Friday, February 24, 2006

UAE and DP World agree to delay port take over

... as part of an effort to assuage the fears of US citizens and lawmakers.

WASHINGTON (AFP) - A United Arab Emirates company has agreed to postpone its plans to take over management of six US ports after the proposed deal ignited harsh criticism from both Democrats and Republicans on national security grounds.

In a written statement released late Thursday, the state-owned Dubai Ports World said it will not assume control of the terminals until US lawmakers have time to study the deal.

"The reaction in the United States has occurred in no other country in the world," DP World chief operating officer Ted Bilkey said in the statement. "We need to understand the concerns of the people in the US who are worried about this transaction and make sure that they are address to the benefit of all parties. Security is everybody's business."

It's really a very generous offer on their part, showing a ton of goodwill and I think will end up being good for their business and for future relations between our countries. I hope the president takes some time to more fully explain his thought process behind this deal and that Congress takes the time to thoroughly dissect the deal and confirm the reasons the president is so confident in the security of the deal. Oh, and that they not use this time to pointlessly grandstand and posture themselves for future votes. I know that's a lot to ask Senators Clinton and Levin, but the president didn't break any laws here, so please shut up.

UPDATE: Robert Kaplan was on Hugh's show yesterday and, along with Mark Steyn and Austin Bay, made a huge dent in Hugh's reluctance over the DP World ports deal. Here's a Kaplan quote from the interview.

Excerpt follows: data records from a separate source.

First-principles data

Li₂BaSrP₂ in Imm2 / optB88-vdW / mean atomic volume 24 Å^3/atom
PtNiAl₂ in Fm3̄m / EAM (force field) / mean atomic volume 14 Å^3/atom
Ta₂Pd in P4/nmm / r2SCAN / mean atomic volume 17 Å^3/atom
SnZnS₂ in P6₃mc / rVV10 / mean atomic volume 24 Å^3/atom
Au₃SbSeTe₃ in R3m / optB88-vdW / mean atomic volume 28 Å^3/atom
PtTe in Cmcm / PBEsol / mean atomic volume 21 Å^3/atom; vs experiment: PtTe (P63/mmc): volume = 19.93 Å³/atom (diffraction)
GaBrI₂ in C2/m / PET-OMAD-S+D3(BJ) (machine-learned potential) / mean atomic volume 36 Å^3/atom
Hf₂V₃Co in R3̄m, ε_[112̄0] = -1%, uniaxial / r2SCAN / mean atomic volume 15 Å^3/atom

formula & system & theory & remark & impurity segregation energy at the preferred site with respect to an interstitial position in bulk Ru (negative = exothermic) [eV] \\
\hline
O at the (11$\bar{2}$1)[1$\bar{1}$00] symmetric tilt grain boundary of hcp Ru & solute concentration at the boundary of 1 atom/0.84 nm² & PBEsol & the same calculation in r2SCAN missed its lab check & -0.64 \\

I mean, to the degree that the U.S. can still be in control of personnel working there, and security, I have no problem with Dubai's competence at running a port as well or better than we do. And it's part of the process of globalization, and at this point, if you tell them no, simply because they're Arabs, you're going to lose a lot more in the Arab world than you'd ever gain by a marginal improvement in security. And I think the security issue can probably be gotten around without tearing up the contract.